All this happened recently in Rio Arriba County, where the sheriff has been arrested twice in a month for allegedly interfering with and obstructing Española police officers. Flare-ups between police and the Rio Arriba County Sheriff’s Office have been captured on police lapel camera videos obtained by the Journal and are worth watching.
In the latest video showing the May 21 arrest of Rio Arriba Sheriff James Lujan in Española, a tactical unit from the Taos County Sheriff’s Office surrounded the Rio Arriba Sheriff’s Office with assault rifles drawn. Española police had asked the Taos tactical unit for assistance in executing a search warrant for a cellphone Lujan allegedly used to contact a barricaded man during a March standoff with Española police.
“You guys are f—– up, man,” Rio Arriba County Undersheriff Martin Trujillo told an Española officer when he arrived.
Lujan was handcuffed and detained as officers searched the Sheriff’s Office and seized his cellphone. Police asked Lujan to unlock the phone, but the sheriff said he first wanted to talk with his attorney. “It doesn’t work like that. This is not a negotiation,” Española police Detective Zachary Wright told the sheriff as Lujan called out for his undersheriff. When Lujan invoked his right to an attorney, Wright ordered Lujan arrested on a misdemeanor charge of resisting, evading or obstructing an officer.
Tensions continued after Lujan was removed from the scene. At one point in the video, a member of the Taos tactical team can be seen peering through a scoped rifle pointed in the direction of Rio Arriba deputies rallying at the Sheriff’s Office. Taos deputies were on edge after someone from Rio Arriba radioed “10-33,” an emergency request by an officer for assistance. Responding Rio Arriba County deputies were ordered to set up a security perimeter and draw their weapons, and Taos County deputies responded by setting up their own security perimeter.
The ensuing bickering would be amusing in its immaturity if it wasn’t part of a dangerous situation a hair trigger away from two police agencies exchanging gunfire:
“This is our house,” Rio Arriba Undersheriff Trujillo said.
“Well, right now it’s ours,” said an Española officer.
“We own the building right now,” Espanola detective Wright said.
“Shut up,” Trujillo said, pointing a finger at Wright.
“Don’t talk to me like that,” Wright responded.
“Shut up,” Trujillo said again.
And it continued. Thankfully, cooler heads ultimately prevailed and the situation didn’t escalate further. But tensions are clearly high between the two largest law enforcement agencies in Rio Arriba County, and one can only wonder about their level of cooperation. Rio Arriba County residents, like all New Mexicans, deserve a united law enforcement community that works together.

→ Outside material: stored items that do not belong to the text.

Compound & Space group & System & Method & Remark & Result \\
\hline
MnS$_2$Se$_2$W & P$\bar{3}$m1 & - & TM & - & N(E) within ~0.2 eV of E$_F$ 0.299 states/eV per atom; spin polarization ratio near the Fermi energy -50.40 %; max. atomic spin moment m$_s$ 2.821 Bohr magnetons \\
AgEuPt$_4$ & F$\bar{4}$3m & - & PET-OMat-S (machine-learned potential) & not the ground state & G$_{VRH}$ 50.75 GPa; VRH-averaged elastic modulus E 136.2 GPa; C$_{11}$ 196.0 GPa; C$_{12}$ 116.5 GPa; C$_{44}$ 59.75 GPa; Poisson's ratio (Voigt–Reuss–Hill average) 0.341 \\
GeBi2Te4 & R-3m & -1% biaxial strain in the (10-10) plane & DFT (LDA) & - & hole effective mass m$_h$* harmonically averaged over directions 0.125 m_e \\
CoPtZr$_2$ & P2$_1$/m & - & DFT-PBEsol & - & E$_f$ -0.7 eV atom⁻¹ \\
HfTi2SnS8 & P3m1 & at 2 GPa & SCAN+rVV10 & - & electron band mass 0.97 m_e \\
Be$_4$Se$_5$TeZn$_2$ & P3m1 & - & DFT (r2SCAN) & - & electron band mass 0.24 m_e \\
C$_2$GaMo$_3$ & P6$_3$/mmc & - & HISS & - & calculated band gap 0.0 eV \\
Al$_3$La$_2$Pd$_4$Si & P$\bar{4}$m2 & biaxially strained by +0.8% in the (100) plane & PET-MAD-S 1.6 (machine-learned potential) & - & V/N 19 Å³/atom \\
Ir$_3$Mg$_4$Pt$_4$RhZn$_4$ & P$\bar{4}$3m & - & DFT (r2SCAN) & - & E$_f$ -0.6 eV atom⁻¹ \\
Cs$_3$F$_6$In & I4/mmm & - & SevenNet-l3i5+D3(BJ) (machine-learned potential) & - & V/N 24 Å³/atom \\
C6H16I2N2Pd & C2/c & at 3 GPa & r2SCAN+rVV10 & doubtful & hole effective mass m$_h$* harmonically averaged over directions 1.653 m_e \\
Ca$_3$O$_6$Sc$_2$ & I4/mmm & - & WC & - & V/N 14 Å³/atom \\
TiV$_2$W & Immm & - & MACE-MPA-0 (machine-learned potential) & without LO-TO splitting & highest phonon wavenumber at q = 0 (without LO–TO splitting) 282 cm⁻¹ \\
AsGa$_3$P$_2$ & Immm & - & DFT (LDA) & - & calculated band gap 0.0 eV \\
MoSi3C4 & Amm2 & at 6 GPa & DFT (r2SCAN) & - & a-axis length 3.037 angstrom; unit-cell parameter b 6.308 angstrom; unit cell dimension c 9.027 angstrom; ρ$_{calc}$ 4.383 g/cm3; average nearest-neighbor distance 1.885 angstrom; Mo-site bond length averaged over the 4 nearest neighbours 2.022 angstrom \\
MgZn5Se4Te2 & P31m & - & SevenNet-l3i5 (machine-learned potential) & without LO-TO splitting & highest phonon wavenumber at q = 0 (without LO–TO splitting) 250 cm⁻¹ \\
Computed values

* gas-phase SH elimination from SnH3(SH)⁻ yielding SnH3⁻: ωB97M-V//ωB97X-D3(BJ) (remark: not checked against measurements) dissociation energy D_0 1.52 eV
* F atom loss from gas-phase ReOF2⁻ to give ReOF⁻: ωB97M-V//ωB97X-D3(BJ) (remark: not checked against measurements; a ground state's spin is unsure) dissociation energy D_0 4.89 eV
* the gas-phase dissociation RuMe(CO)⁺ → RuMe + CO⁺: ωB97M-V//ωB97X-D3(BJ) (remark: not checked against measurements) dissociation energy D_0 8.66 eV
* gas-phase dissociation S2⁺ → S⁺ + S, parent molecule: disulfur: ωB97M-V//ωB97X-D3(BJ) (remark: not checked against measurements) dissociation energy D_0 5.55 eV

Formula & Case & Method & Remark & ¹³C isotropic hyperfine parameter a_iso [MHz] & b(¹³C) (where A∥ = a + 2b) [MHz] & N↑ − N↓ in the atom's Voronoi cell [electrons] & s-orbital spin population in the atom's PAW sphere [electrons] & net p-electron spin within the atom's projector augmented-wave sphere [electrons] \\
\hline
4H-silicon carbide & oxygen-oxygen pair (Oᵢ–Oᵢ), 4H polytype, charge +1, spin 1/2, about Cs symmetry, nucleus: C with 4 Si at 1.86 to 1.93 Å, 2.93 Å from the atom with the most spin & HSE06 hybrid DFT & this charge is never the stable one & 13.2 & 2.48 & 0.023 & 0.002 & 0.010 \\
cubic diamond (carbon) & copper substitutional, charge -1, spin 1, about C2v symmetry, nucleus: C with 4 C at 1.53 to 1.55 Å, 3.97 Å from the atom with the most spin, mean of 4 alike & HSE06 hybrid DFT & - & 12.4 & 1.74 & 0.025 & 0.004 & 0.016 \\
DFT results

At the r2SCAN level, Rb2HOBr [P21/m] (+0.5% uniaxial strain along [001]) shows a volume of 26.5 Å³/atom.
Calculated properties

crystal; space group; functional; result; experiment
Er2CBi; P63/mmc; r2SCAN; "D_calc 10.55 g/cm^3; energy relative to competing phases 10 meV per atom; density of states at the Fermi level 0.25 per eV per atom"; -
La2Yb2Sb3; I213; r2SCAN; "D_calc 7.52 g/cm^3; energy relative to competing phases 45 meV per atom; cohesion energy 4.06 eV/atom; density of states at the Fermi level 0.82 per eV per atom"; -
HgAs2; P63/mmc; HSE06+D3; "D_calc 7.69 g/cm^3; energy relative to competing phases 81 meV per atom"; -
Li2PbO2; Fdd2; PBE; "D_calc 6.28 g/cm^3; energy relative to competing phases 117 meV per atom; cohesion energy 3.91 eV/atom"; -
C15 SrPt2; -; r2SCAN; "D_calc 13.27 g/cm^3; energy relative to competing phases -74 meV per atom; cohesion energy 5.33 eV/atom; density of states at the Fermi level 0.67 per eV per atom"; density = 13.65 g/cm³ (Cu2Mg type (C15))
VGaAl2; P42/mmc; r2SCAN; "D_calc 5.08 g/cm^3; cohesion energy 3.97 eV/atom; density of states at the Fermi level 0.176 per eV per atom"; -
MoMnRuRh; P4mm; r2SCAN; "D_calc 10.41 g/cm^3; energy relative to competing phases 84 meV per atom; cohesion energy 5.29 eV/atom; density of states at the Fermi level 0.77 per eV per atom"; -
Gd3TiBi5; P63/mcm; r2SCAN+rVV10; "D_calc 10.57 g/cm^3; energy relative to competing phases 37 meV per atom; cohesion energy 4.16 eV/atom; density of states at the Fermi level 0.33 per eV per atom"; -
TlCuHfTe3; Cmcm; r2SCAN+rVV10; "D_calc 8.28 g/cm^3; energy relative to competing phases -6 meV per atom; cohesion energy 4.07 eV/atom"; -
Rb3LuF6; P21/c; r2SCAN; "D_calc 4.63 g/cm^3; cohesion energy 4.73 eV/atom"; -
CaPd2B2C; I4/mmm; PBEsol; "D_calc 6.32 g/cm^3; density of states at the Fermi level 0.20 per eV per atom"; -
InGaSe3; Cc; r2SCAN; "D_calc 5.03 g/cm^3; energy relative to competing phases 14 meV per atom; cohesion energy 3.26 eV/atom"; -
Ba2TaSbO6; R3; r2SCAN; "D_calc 6.93 g/cm^3; cohesion energy 5.87 eV/atom"; -
KNaB10C2; I4/m; r2SCAN; "D_calc 2.36 g/cm^3; energy relative to competing phases 17 meV per atom; cohesion energy 5.83 eV/atom"; -
NaZnInTe3; Cc; r2SCAN; "D_calc 4.68 g/cm^3; energy relative to competing phases 33 meV per atom; cohesion energy 2.62 eV/atom"; -
Na2BaSiO4; I-42m; PBEsol; D_calc 4.10 g/cm^3; -
ZrTi2Ta; C2/m; r2SCAN; "D_calc 8.09 g/cm^3; cohesion energy 5.59 eV/atom; density of states at the Fermi level 1.488 per eV per atom"; -
SrCa3Pd; Pm-3m; PBEsol; "D_calc 2.86 g/cm^3; density of states at the Fermi level 0.68 per eV per atom"; -
SiB3N3H4; Cm; r2SCAN+rVV10; "D_calc 1.47 g/cm^3; energy relative to competing phases 16 meV per atom; cohesion energy 5.07 eV/atom"; -
Li2CuAl; P4/nmm; r2SCAN+rVV10; "D_calc 3.02 g/cm^3; cohesion energy 2.93 eV/atom; density of states at the Fermi level 0.28 per eV per atom"; -
BaTl2Sb2; P-6m2; r2SCAN+rVV10; "D_calc 7.06 g/cm^3; energy relative to competing phases 112 meV per atom; cohesion energy 2.93 eV/atom; density of states at the Fermi level 0.10 per eV per atom"; -
Ca3GeSe4; Pmn21; r2SCAN+rVV10; "D_calc 4.12 g/cm^3; energy relative to competing phases 16 meV per atom; cohesion energy 4.49 eV/atom"; -
K2Ga2As2O7; Imm2; r2SCAN+rVV10; "D_calc 3.46 g/cm^3; energy relative to competing phases 30 meV per atom; cohesion energy 4.46 eV/atom"; -
RbSm2CuSe4; Cmcm; PBEsol; D_calc 6.02 g/cm^3; -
Calculated properties

compound & functional & work function Φ [eV] \\
\hline
rock salt VH(100) & DFT (r2SCAN) & 4.08 \\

Computed values

Fe2Ga3N5 [Cmc21] | HSE06 hybrid DFT | calculated band gap 3.42 eV
Mg2P2Zn [P3m1] | r2SCANh | calculated band gap 1.84 eV
Cs3O4V [Pmmn] | HSE06 hybrid DFT | calculated band gap 5.35 eV
F2OS [Cm] | HSE06 hybrid DFT | calculated band gap 6.68 eV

monoclinic HfO2 (space group P2_1/c), Pd_Hf, net spin 1 μB at charge -3 and 0 μB at charge -4 by hybrid DFT (HSE06) (remark: it has rearranged away from the named sites; a lower electronic state was found; such values missed their lab check) => relaxation energy (charge -3, from the geometry of charge -4) 1.92 eV, relaxation energy (charge -4, from the geometry of charge -3) 1.93 eV
Si, Au_Si–In_Si, net spin 2 μB at charge 0 and 1 μB at charge -1 by HISS (remark: the spin is unsure; such values missed their lab check) => relaxation energy (charge 0, from the geometry of charge -1) 0.16 eV, Huang Rhys factor (charge 0, from the geometry of charge -1) 10, effective phonon energy (charge 0, along the 0/-1 configuration coordinate) 15 meV, relaxation energy (charge -1, from the geometry of charge 0) 0.16 eV, Huang Rhys factor (charge -1, from the geometry of charge 0) 10, effective phonon energy (charge -1, along the 0/-1 configuration coordinate) 15 meV
β-Si3N4, C_i, net spin 1 μB at charge +3 and 0 μB at charge +2, in a metastable form at charge +2 by DFT (r2SCAN) (remark: from an extrapolated curve; such values missed their lab check) => relaxation energy (charge +3, from the geometry of charge +2) 1.51 eV, Huang Rhys factor (charge +3, from the geometry of charge +2) 22
4H-SiC, Ni_Si, on the hexagonal site of Si, net spin 2 μB at charge 0 and 3 μB at charge -1 by hybrid DFT (HSE06) (remark: such values missed their lab check) => relaxation energy (charge 0, from the geometry of charge -1) 0.26 eV, Huang Rhys factor (charge 0, from the geometry of charge -1) 3.8, effective phonon energy (charge 0, along the 0/-1 configuration coordinate) 57 meV, relaxation energy (charge -1, from the geometry of charge 0) 0.28 eV, Huang Rhys factor (charge -1, from the geometry of charge 0) 3.9, effective phonon energy (charge -1, along the 0/-1 configuration coordinate) 61 meV
α-quartz SiO2, S_O–V_O, net spin 1 μB at charge -1 and 0 μB at charge -2, in a metastable form at charge -2 by DFT (r2SCAN) (remark: the same atoms are lower as another defect; one charge would lose its carrier to a band; such values missed their lab check) => relaxation energy (charge -1, from the geometry of charge -2) 2.01 eV, Huang Rhys factor (charge -1, from the geometry of charge -2) 56, effective phonon energy (charge -1, along the -1/-2 configuration coordinate) 32 meV, effective phonon energy (charge -2, along the -1/-2 configuration coordinate) 39 meV, emission width at 0 K (hole capture at charge -2) 0.66 eV
GaN, Ir_Ga, net spin 0 μB at charge +2 and 1 μB at charge +1 by HISS (remark: such values missed their lab check) => relaxation energy (charge +2, from the geometry of charge +1) 0.69 eV, Huang Rhys factor (charge +2, from the geometry of charge +1) 15, effective phonon energy (charge +2, along the +2/+1 configuration coordinate) 42 meV, relaxation energy (charge +1, from the geometry of charge +2) 0.73 eV, Huang Rhys factor (charge +1, from the geometry of charge +2) 15, effective phonon energy (charge +1, along the +2/+1 configuration coordinate) 43 meV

Computed values

Calculations on the band of the antisymmetric N-H stretch of weakly hydrogen-bonded NH2 bonded to Si (one mode per cell) at the reacting site after the step N-H* + MoO2Cl2 → N-MoO2Cl* + HCl on Si(100)-(2×1) with 0.5 ML NH2 and 0.5 ML H (one of each on every dimer, NH2 all on one side of the row) (computational cell 1.2 nm² in area) with PBEsol (remark: the product may have lower forms) yield an average bond length for the stretching mode of 1.020 Å.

Q: What does PBEsol give for tetragonal Ag1 Al2 Zr1 (P4/mmm)?
A: The volume is 17 Å³/atom.

Q: What does r2SCAN+SOC give for orthorhombic Al4 Cu1 Pt1 Sc2 (Amm2)?
A: The volume is 17 Å³/atom.

Q: What does rVV10 give for cubic strontium ferrate(IV) (biaxial ε_∥ = -1.5%, (110) plane)?
A: The volume is 11 Å³/atom.

Q: What does MACE-MPA-0 (machine-learned potential) give for monoclinic Ge6 Hf1 Ta1 Ti1 (P2) (at 4.5 gigapascals)?
A: The volume is 16 Å³/atom.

First-principles data

formula & symmetry & case & observed & functional & remark & result \\
\hline
InGaS3 & R3m, no. 160 & - & InGaS3 (P61): band gap 2.73 eV (imaging spectroscopic ellipsometry) & r2SCAN+rVV10 & - & calculated smallest direct gap 1.029 eV \\
C12H11Cl3CoN6 & P-1 & at 0.5 GPa & C12H11Cl3CoN6 (P-1) at ambient pressure: volume 11.87 Å³/atom (100 K, diffraction) & r2SCAN+D3(BJ) & - & volume 11 Å³/atom \\
Pd4AgAu2 & C2/m, no. 12 & - & - & PET-OMat-S (machine-learned potential) & - & transverse speed of sound in a polycrystal 1.619 km/s; elastic Debye temperature 214.6 K \\
Ca3SiO5 & I4/mcm, no. 140 & - & - & MACE-MPA-0 (machine-learned potential) & - & lowest optical phonon at the zone centre (negative if imaginary) -86.70 cm⁻¹ \\
MnIrCoAl & P4/nmm, no. 129 & - & - & rVV10 & - & density of states within about 0.2 eV of the Fermi level 0.693 states/eV per atom; spin polarisation near the Fermi level 83.52 %; shear modulus (Hill average) 87.07 GPa; Young's modulus (Hill average) 227.9 GPa; elastic constant C11 345.6 GPa; elastic constant C12 91.35 GPa \\
NaAuS2 & C2/m, no. 12 & - & - & r²SCAN & - & mean electron mass 0.29 m_e \\
CF4 & C2/c, no. 15 & pressurized to 2 GPa & - & vdW-DF2 & - & lowest optical phonon at the zone centre (negative if imaginary) 62.74 cm⁻¹ \\
Sn4CGe3 & P3m1, no. 156 & - & - & HSE & - & volume 25 Å³/atom \\
VNbFe4 & F-43m, no. 216 & - & - & r²SCAN & doubtful: the cells may be in different spin or electronic states, so their differences needn't come from the stated change & elastic constant C44 111.3 GPa; largest spin moment on one atom 2.449 μB \\
GaAl2P3 & P3m1 & -1.6% uniaxial strain along [0001] & - & r²SCAN & without LO-TO splitting & top optical phonon 460 cm-1 \\
Y3TiAl2O9 & P-3m1, no. 164 & - & - & r²SCAN & - & volume 11 Å³/atom \\
1T-Gd2CCl2 & P-3m1, no. 164 & - & - & DFT-LDA & - & net moment 2.8 μB/atom \\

If they haven’t already, Gov. Michelle Lujan Grisham and Attorney General Hector Balderas need to watch the video of Lujan’s arrest. Their leadership and involvement may yet be needed to bridge the divide and restore public confidence in law enforcement in Rio Arriba County.
Police lapel camera video shows a member of the Taos County Sheriff’s Office pointing his rifle at Rio Arriba County deputies during the arrest of Rio Arriba County Sheriff James Lujan on May 21. The two sheriffs’ offices set up competing perimeters during the incident, with guns pointed at each other.